Influence of the SiC matrix introduction time on the microstructure and mechanical properties of Cf/Hf0.5Zr0.5C-SiC ultra-high temperature composites

Abstract

C f /Hf 0.5 Zr 0.5 C-SiC composites were prepared by introducing Hf 0.5 Zr 0.5 C matrix (11 cycles) and SiC matrix (9 cycles) into the carbon cloth preform through precursor impregnation and pyrolysis (PIP) process.

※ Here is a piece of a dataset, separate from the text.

["O", 0.5349, 0.1494, 0.8842], ["O", 0.4908, 0.9266, 0.7319], ["Si", 0.9785, 0.3272, 0.8664], ["O", 0.6185, 0.1354, 0.4627], ["O", 0.7623, 0.2853, 0.7669], ["O", 0.6774, 0.596, 0.5839], ["O", 0.9471, 0.51, 0.4966], ["O", 0.0302, 0.2328, 0.7565], ["Si", 0.3676, 0.6209, 0.8612], ["O", 0.954, 0.2499, 0.6819], ["O", 0.9834, 0.3754, 0.9696], ["O", 0.3893, 0.7115, 0.7257], ["N", 0.6037, 0.6185, 0.4695], ["O", 0.2392, 0.435, 0.5574], ["O", 0.5734, 0.4077, 0.7842], ["Si", 0.7517, 0.749, 0.7948], ["Sm", 0.868, 0.1224, 0.7356], ["Sm", 0.2557, 0.5926, 0.7521], ["O", 0.033, 0.7827, 0.9463], ["O", 0.571, 0.2648, 0.7163], ["O", 0.6153, 0.3882, 0.8777], ["Sm", 0.145, 0.1558, 0.7001], ["O", 0.0624, 0.5235, 0.6224], ["O", 0.004, 0.9942, 0.7145], ["Sm", 0.4642, 0.0191, 0.9327], ["O", 0.1819, 0.9939, 0.6457], ["O", 0.1352, 0.7401, 0.6511], ["O", 0.8316, 0.0948, 0.5537], ["O", 0.315, 0.4982, 0.9553], ["Sm", 0.7426, 0.4574, 0.8243], ["O", 0.3795, 0.8762, 0.6242], ["O", 0.6294, 0.9158, 0.6426], ["O", 0.6745, 0.2184, 0.6109], ["O", 0.8455, 0.431, 0.5823], ["O", 0.3076, 0.1714, 0.8317], ["O", 0.4042, 0.4712, 0.4813], ["N", 0.393, 0.711, 0.557], ["Sm", 0.1448, 0.8645, 0.8885], ["Sm", 0.8633, 0.7692, 0.905], ["Sm", 0.2588, 0.4183, 0.6291], ["O", 0.7953, 0.7198, 0.4977], ["Sm", 0.6252, 0.0287, 0.8357], ["O", 0.3792, 0.4802, 0.8714], ["Sm", 0.035, 0.4385, 0.5571], ["O", 0.5905, 0.5958, 0.9918], ["O", 0.7856, 0.1119, 0.8687], ["O", 0.1017, 0.3884, 0.8777], ["Sm", 0.1239, 0.5607, 0.913], ["Sm", 0.6916, 0.237, 0.9177], ["O", 0.98, 0.592, 0.6923], ["N", 0.0035, 0.8953, 0.5718], ["Sm", 0.5388, 0.756, 0.6092], ["O", 0.2743, 0.2605, 0.746], ["Si", 0.5667, 0.7699, 0.9113], ["Sm", 0.3285, 0.0933, 0.6163], ["Sm", 0.0699, 0.9152, 0.7733], ["Sm", 0.5175, 0.4897, 0.9313], ["Sm", 0.2187, 0.8203, 0.5863], ["Sm", 0.8821, 0.229, 0.6169], ["O", 0.9594, 0.951, 0.8758], ["O", 0.2592, 0.0105, 0.5462], ["O", 0.8123, 0.5247, 0.7614], ["O", 0.1004, 0.4748, 0.7723], ["Sm", 0.8335, 0.5913, 0.6341], ["O", 0.1322, 0.6124, 0.9869], ["Sm", 0.6126, 0.1003, 0.6675], ["Sm", 0.6479, 0.5277, 0.7216], ["O", 0.5602, 0.1859, 0.7948]]}, "definitions": "The barrier for holes is the channel's valence edge less the insulator's, and that for electrons is the insulator's conduction edge less the channel's. By our own rule, the glass's valence edge passes over one filled level for every 20 anions, which in oxides usually puts it 0.2 to 0.7 eV under the highest, and with nitrogen can put it further. Its conduction edge passes over up to as many empty levels that are spread over fewer than ten atoms.", "run_times": ["r²SCAN and HSE06 on the channel's crystal in our DFT code (8 atoms): 44 s on 16 vCPUs (Intel Xeon).", "melt, quench and vibrations of the glass with PET-MAD, 6 runs (101 atoms): 2,390 to 2,556 s each on 4 vCPUs (AMD EPYC).", "r²SCAN relaxation of the glass in our DFT code, 6 runs (101 atoms): 159 to 736 s each on 16 vCPUs (AMD EPYC, Intel Xeon).", "levels of the glass in our DFT code, once with HSE06 and twice with dielectric-dependent PBE0, 6 runs (101 atoms): 459 to 633 s each on 16 vCPUs (AMD EPYC, Intel Xeon).", "melt and quench of the insulator on the channel with PET-MAD, 10 runs (227 atoms): 548 to 1,308 s each on 16 vCPUs (AMD EPYC, Intel Xeon).", "r²SCAN relaxation of the stack in our DFT code, 10 runs (227 atoms): 321 to 969 s each on 16 vCPUs (AMD EPYC, Intel Xeon)."]}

The influence of the introduction time of SiC matrix on the microstructure and mechanical properties of C f /Hf 0.5 Zr 0.5 C-SiC composites was studied, and the results show that with the increase of the PIP cycles of the SiC matrix introduced before Hf 0.5 Zr 0.5 C matrix, the composite open porosity decreased, and the flexural strength and modulus presented an obvious upward trend. CS45 sample, which has 4 cycles of PIP SiC introduced in advance, has the highest flexural strength, flexural modulus and interfacial shear strength of 402.73 ± 35.73 MPa, 56.92 ± 3.97 GPa and 100.88 ± 7.79 MPa, respectively. Hf 0.5 Zr 0.5 C matrix has a loose and porous structure, so when more SiC matrix was introduced in advance, its covering effect on the surface of fibers led to less intra-bundle pores and thusly denser composite structure, and due to the compactness of SiC matrix, better overall bonding of fiber, interface and matrix was achieved, as well as better load transfer effect, which led to obvious interfacial debonding and cracking based on the in-situ SEM observation during flexural tests. While in the sample without pre-introduced SiC, the cracking occurred mainly between the interface and porous matrix and the overall performance of the material was poor.